__WORK INSTRUCTION__: Using the passage on Charles' attempts to impose Anglican practice in Scotland, explain in one to three sentences why Scotland was to prove very different from Ireland when it came to his religious reforms.

╭─ TEXT SECTION

One notorious case was that of William Prynne, a provocative writer who opposed Laud’s religious policies, and who wrote a treatise, Historiomatrix, against “lewd stage plays” (he was not opposed to all theatre, especially not music). Because it was taken as treasonous he was tried, sentenced to mutilation (1633), and imprisoned. Later when he continued his pamphleteering from prison, he was further mutilated and branded with the letters S L (for “Seditious Libeller”).
Attempts to impose Anglican Practice in Scotland
(i) Riot at St Giles:
Wentworth had carried through Charles’ religious reforms in Ireland, but Scotland was to prove very different. For one, it was much more thoroughly Protestant than either England or Ireland; for another, Charles had no administrator of the calibre of Wentworth. Charles wanted uniformity, and sought to impose a service book similar to the 1549 English Prayer Book on the country, without consulting either the Scottish Parliament or the Church Assembly. For the Scots this was the next thing to a Mass book, and when on 23rd July, 1637 a solemn ceremony of ecclesiastical and civic dignitaries introduced the new book it provoked a riot, and the whole service broke up in tumult. (The Jenny Geddes stool-throwing incident is disputed by some historians, but over all its historicity seems likely.)
At this event a leader emerged in Scottish affairs, Alexander Henderson. His answer was a National Covenant to unite the nation under the one banner to adhere to and maintain the Reformed cause in Scotland. Apart from the provision to “extirpate all Popery and superstition” this document laid down the principle that there should be no innovations in church and state without being first tested by free Parliaments and General Assemblies. They professed loyalty to the king, but the king must yield to the higher authority of Divine law. It was thus a direct challenge to the principle of the Divine right of kings. A great gathering took place in the churchyard of Greyfriars on 28th Feb., 1638 when the Covenant was signed (shown above), thereafter sent to every parish in Scotland. Charles was furious when the covenant arrived at his palace in London. He refused even to read it. Charles’ foes, who signed the Covenant and upheld its principles, were now known as “Covenanters”.

╰─
╭─ LISTED ENTRIES

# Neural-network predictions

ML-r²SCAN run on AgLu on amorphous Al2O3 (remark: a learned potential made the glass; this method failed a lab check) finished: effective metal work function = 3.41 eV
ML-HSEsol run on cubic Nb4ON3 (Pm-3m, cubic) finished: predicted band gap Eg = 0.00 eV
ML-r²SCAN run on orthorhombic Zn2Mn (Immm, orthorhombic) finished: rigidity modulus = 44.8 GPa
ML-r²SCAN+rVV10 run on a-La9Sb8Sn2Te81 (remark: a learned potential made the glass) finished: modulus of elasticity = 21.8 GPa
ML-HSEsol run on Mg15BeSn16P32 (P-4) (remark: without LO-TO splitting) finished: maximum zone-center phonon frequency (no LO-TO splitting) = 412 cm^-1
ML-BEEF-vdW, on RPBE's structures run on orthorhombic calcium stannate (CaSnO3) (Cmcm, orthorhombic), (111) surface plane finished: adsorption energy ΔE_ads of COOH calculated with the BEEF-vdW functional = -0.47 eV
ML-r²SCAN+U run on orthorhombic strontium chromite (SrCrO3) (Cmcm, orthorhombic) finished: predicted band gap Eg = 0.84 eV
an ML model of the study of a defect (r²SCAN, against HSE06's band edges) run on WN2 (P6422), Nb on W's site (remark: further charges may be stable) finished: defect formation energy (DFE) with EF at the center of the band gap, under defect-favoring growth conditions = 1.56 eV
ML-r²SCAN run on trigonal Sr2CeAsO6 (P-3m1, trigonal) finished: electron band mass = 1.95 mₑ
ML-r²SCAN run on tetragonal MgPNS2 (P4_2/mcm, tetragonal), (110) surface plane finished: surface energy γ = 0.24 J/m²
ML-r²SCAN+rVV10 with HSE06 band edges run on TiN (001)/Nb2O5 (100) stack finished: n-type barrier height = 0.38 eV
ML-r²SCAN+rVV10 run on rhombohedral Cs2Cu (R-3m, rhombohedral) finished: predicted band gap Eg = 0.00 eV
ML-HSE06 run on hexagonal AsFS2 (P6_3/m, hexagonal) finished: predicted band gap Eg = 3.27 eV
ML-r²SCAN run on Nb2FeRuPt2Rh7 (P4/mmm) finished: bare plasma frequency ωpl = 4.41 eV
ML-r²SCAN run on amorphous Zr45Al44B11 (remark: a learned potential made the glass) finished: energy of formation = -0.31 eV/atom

╰─
╭─ LISTED ENTRIES

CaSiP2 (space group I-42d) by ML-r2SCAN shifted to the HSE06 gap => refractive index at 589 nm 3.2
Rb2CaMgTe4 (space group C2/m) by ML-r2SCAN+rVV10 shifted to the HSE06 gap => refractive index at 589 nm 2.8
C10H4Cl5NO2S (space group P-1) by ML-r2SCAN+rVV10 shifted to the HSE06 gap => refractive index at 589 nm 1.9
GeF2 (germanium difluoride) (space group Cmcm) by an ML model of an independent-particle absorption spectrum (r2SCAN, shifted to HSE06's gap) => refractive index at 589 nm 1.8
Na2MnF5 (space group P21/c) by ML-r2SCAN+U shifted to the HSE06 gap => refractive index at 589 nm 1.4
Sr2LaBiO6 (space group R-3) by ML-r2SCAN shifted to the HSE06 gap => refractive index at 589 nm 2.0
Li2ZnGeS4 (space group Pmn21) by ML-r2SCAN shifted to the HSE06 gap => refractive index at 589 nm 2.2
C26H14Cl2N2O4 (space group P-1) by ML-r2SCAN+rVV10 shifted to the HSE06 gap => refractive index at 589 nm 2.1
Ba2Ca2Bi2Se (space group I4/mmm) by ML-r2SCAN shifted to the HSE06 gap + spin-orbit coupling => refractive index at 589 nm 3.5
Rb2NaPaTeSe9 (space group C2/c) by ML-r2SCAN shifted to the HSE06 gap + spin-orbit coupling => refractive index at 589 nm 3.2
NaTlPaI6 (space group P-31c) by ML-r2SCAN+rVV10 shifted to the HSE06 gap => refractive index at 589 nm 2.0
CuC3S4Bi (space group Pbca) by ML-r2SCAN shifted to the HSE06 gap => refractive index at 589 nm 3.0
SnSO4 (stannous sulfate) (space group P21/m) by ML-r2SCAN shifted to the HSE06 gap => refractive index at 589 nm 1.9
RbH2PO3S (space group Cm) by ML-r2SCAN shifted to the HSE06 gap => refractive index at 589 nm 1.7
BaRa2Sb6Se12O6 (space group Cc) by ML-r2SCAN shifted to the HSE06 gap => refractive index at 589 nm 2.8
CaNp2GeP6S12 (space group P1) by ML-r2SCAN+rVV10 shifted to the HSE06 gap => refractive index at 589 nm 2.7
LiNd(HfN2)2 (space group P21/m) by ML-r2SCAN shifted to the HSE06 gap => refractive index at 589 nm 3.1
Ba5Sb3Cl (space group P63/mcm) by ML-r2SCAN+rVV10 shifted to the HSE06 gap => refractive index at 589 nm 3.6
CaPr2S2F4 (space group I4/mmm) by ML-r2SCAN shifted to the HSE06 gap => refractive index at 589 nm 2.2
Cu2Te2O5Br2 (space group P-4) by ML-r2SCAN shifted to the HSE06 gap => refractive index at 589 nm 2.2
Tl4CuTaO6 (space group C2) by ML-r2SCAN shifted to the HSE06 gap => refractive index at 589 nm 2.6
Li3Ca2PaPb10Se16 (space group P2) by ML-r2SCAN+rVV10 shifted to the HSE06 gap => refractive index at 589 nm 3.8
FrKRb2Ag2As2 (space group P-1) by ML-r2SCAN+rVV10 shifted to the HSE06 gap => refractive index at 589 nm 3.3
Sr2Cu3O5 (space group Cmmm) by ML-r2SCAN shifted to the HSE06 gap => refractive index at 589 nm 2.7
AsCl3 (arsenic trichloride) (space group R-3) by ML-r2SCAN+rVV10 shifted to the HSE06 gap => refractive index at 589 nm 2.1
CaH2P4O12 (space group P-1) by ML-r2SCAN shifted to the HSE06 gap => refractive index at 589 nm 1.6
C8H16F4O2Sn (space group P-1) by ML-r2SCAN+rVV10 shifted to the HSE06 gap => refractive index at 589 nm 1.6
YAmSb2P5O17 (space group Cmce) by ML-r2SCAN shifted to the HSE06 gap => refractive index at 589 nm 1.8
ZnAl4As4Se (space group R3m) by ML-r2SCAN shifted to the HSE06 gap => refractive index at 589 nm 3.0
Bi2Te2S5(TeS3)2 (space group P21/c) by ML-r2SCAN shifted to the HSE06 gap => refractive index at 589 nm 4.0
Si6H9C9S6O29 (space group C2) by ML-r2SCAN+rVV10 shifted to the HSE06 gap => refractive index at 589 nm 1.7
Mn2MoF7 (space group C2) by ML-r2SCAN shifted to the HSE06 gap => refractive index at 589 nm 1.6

╰─
╭─ LISTED ENTRIES

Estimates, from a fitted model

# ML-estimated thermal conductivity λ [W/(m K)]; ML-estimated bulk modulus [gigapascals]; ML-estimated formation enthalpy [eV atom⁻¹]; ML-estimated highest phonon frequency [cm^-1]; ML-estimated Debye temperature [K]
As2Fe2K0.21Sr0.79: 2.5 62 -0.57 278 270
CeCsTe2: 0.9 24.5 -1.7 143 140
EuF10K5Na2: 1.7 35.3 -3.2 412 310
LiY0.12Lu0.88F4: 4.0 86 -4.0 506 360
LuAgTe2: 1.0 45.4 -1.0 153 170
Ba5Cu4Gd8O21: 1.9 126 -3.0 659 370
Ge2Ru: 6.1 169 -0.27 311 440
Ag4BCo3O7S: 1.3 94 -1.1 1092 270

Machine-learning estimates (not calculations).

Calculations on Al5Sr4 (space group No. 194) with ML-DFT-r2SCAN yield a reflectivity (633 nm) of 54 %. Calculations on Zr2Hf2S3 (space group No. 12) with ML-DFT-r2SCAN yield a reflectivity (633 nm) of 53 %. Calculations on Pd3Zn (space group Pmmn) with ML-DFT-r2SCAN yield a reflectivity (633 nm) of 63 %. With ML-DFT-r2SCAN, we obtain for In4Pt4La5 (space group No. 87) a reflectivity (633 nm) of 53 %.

╰─

__TASK RESPONSE__: Scotland was much more thoroughly Protestant than either England or Ireland. In addition, Charles had no administrator there of the calibre of Wentworth, who had carried the reforms through in Ireland.